Several polling firms simply do not report undecideds, culling them from the sample before reporting on decided voters, while others press initially undecided respondents hard for which way they are leaning. CNN (7%) and Quinnipiac (8%) represent the very lowest end of those reporting undecided numbers.
The last Rasmussen Reports poll (January 28-29) to ask Democratic voters likely to vote in the 2020 primary which prominent Democrat would make the best candidate against Trump found that 39% supported Biden while 22% were unsure. (full results available to Platinum Subscribers).

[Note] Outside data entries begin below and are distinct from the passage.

Estimates, from a fitted model

Each compound, then its ML-estimated bulk modulus B [GPa]
KNb6O13 | 147
Hg0.8Fe0.2Se | 49.4
W2C0.95N0.05 | 375
Li0.14Cs0.86Cl (lithium cesium chloride) | 17.4
Sc3YbNb4O16 (scandium ytterbium niobium oxide) | 182
Cr4 Mg2 Pd1 S1 Se8 | 67
Pr0.85La0.15HO2 | 93
Ga2Te0.74O1.26Se | 36.1
Dy1 Er2 Rh6 Si4 | 174
ZnAlCrO4 | 197
Fe3P0.3S0.7 | 142
FeNiPd2 intermetallic | 179
P4132 Ti3Rh2C0.15N0.85 | 238
CsPF6 | 11.7
Al2 O18 Pd3 Si6 | 80
Mg3P2O6 | 87
Cr1 S1 Si1 | 125
NbVW intermetallic | 238
Gd0.09Bi1.91Te3 | 34.8
As4 Eu1 Na1 Ni4 | 67
Ta5Ga6 intermetallic | 176
BaCe0.9Y0.1O2.925 (barium cerium yttrium oxide) | 107
Ca0.081Fe2.925Mg0.0621Al1.9Si3Mn0.0069O12 | 178
Cr2 Ge1 O4 | 133
Ba1 Co1 Mn1 O5 Yb1 | 119
Cmcm Ta0.31BW0.69 | 337
MnNiAl intermetallic | 103
SrAl2Tl2O7 (strontium aluminum thallium oxide) | 110
P63/mmc Mg17Ag2 | 39.5
Er1 I3 O12 | 49.2
La5MgGa2 intermetallic | 40.9
HoB3.6Mg0.4 | 164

As I have argued previously in accurately projecting the 2017 United Kingdom general election, undecided voters matter enormously. Simply excluding them, particularly when they are large in number, is a way to artificially boost the leading candidate or party.
YouGov Blue prompted respondents to select all candidates they are considering with their vote, then to rank them, and also to indicate any candidates they would not consider. Biden’s support, not excluding undecideds, jumped to 25.4% among people of color/Hispanic voters. This is still a far cry from figures for Biden in the upper 30s to mid-40s as reported in many recent polls, including support from as many as 50% of non-white voters in a recent CNN/SSRS national sample.

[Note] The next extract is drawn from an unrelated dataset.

At the ML-DFT-r2SCAN level, Mg6V11TcRuO38(0 1 0) [Cm] (from the bulk band edges) shows an ionization potential of 6.14 eV. According to ML-r²SCAN+U, C16H16CuN4O8(1 0 -1) [P-1] (from the bulk band edges) has an ionization potential of 5.57 eV. According to ML-r²SCAN+U, the (010) surface of Hf2O3(TeO3) [P21/c] (from the bulk band edges) has an ionization potential of 6.79 eV. At the ML-DFT-r2SCAN level, the (010) surface of Cu3Ta2O8 [P-1] (from the bulk band edges) shows an ionization potential of 6.62 eV. At the ML-DFT-HSE06 level, KNa2Sn3Bi3(1 0 0) [I4/m] (from the bulk band edges) shows an ionization potential of 3.76 eV. At the ML-DFT-HSE06 level, the (010) surface of Ca3Sn2O7 [Cmc21] (from the bulk band edges) shows an ionization potential of 7.16 eV. At the ML-DFT-HSE06 level, the (10-2) surface of Na5Ta4In3S12O5 [P-1] (from the bulk band edges) shows an ionization potential of 6.38 eV. According to ML-DFT-HSE06, the (310) surface of BaCa2LaMnFeNb2O12 [Cc] (from the bulk band edges) has an ionization potential of 5.19 eV. According to ML-DFT-r2SCAN, Hf3N4(1 0 0) [I-43d] (from the bulk band edges) has an ionization potential of 3.63 eV. According to ML-DFT-HSE06, CaZrN2(1 0 0) [P4/nmm] (from the bulk band edges) has an ionization potential of 3.70 eV. According to ML-DFT-HSE06, the (001) surface of Pb(HF2)2 [Fddd] (from the bulk band edges) has an ionization potential of 8.72 eV. At the ML-DFT-r2SCAN level, the (010) surface of KPaS3 [Cc] (from the bulk band edges) shows an ionization potential of 5.55 eV.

In the data set including undecideds from YouGov Blue, women of color, often said to be the backbone of the Democratic party, were even more undecided than the 30% in the full sample – 45 of 110 (41%) not yet having a first choice and just 26 (24%) selecting Biden.
Vermont Senator Bernie Sanders was selected as the first choice by 10.7% in the raw YouGov data, 11.5% in my topline, and Senator Elizabeth Warren of Massachusetts came third in both the raw sample (9.9%) and in my re-weighting (also 9.9%).
As weighted by Data for Progress, with undecideds simply excluded, Biden led with 33%, followed by Sanders (17%), Warren (16%), South Bend Mayor Pete Buttigieg (9%), California Senator Kamala Harris (7%) and failed Texas Senate candidate Beto O’Rourke (4%), with 13% selecting someone else.
Pundits of a wide range of data literacy previously thought Biden and Sanders would easily be surpassed as name recognition increased for candidates with lesser support. That has not happened, and many of those same pundits now seem prepared to declare Biden nearly impossible to catch for the remaining candidates. Does he have a 10% lead over Sanders (my topline), a 16% lead (Data for Progress’ figures), or does Biden have a nearly insurmountable lead as in the latest Harvard-Harris (30%) and Hill/HarrisX (32%) releases?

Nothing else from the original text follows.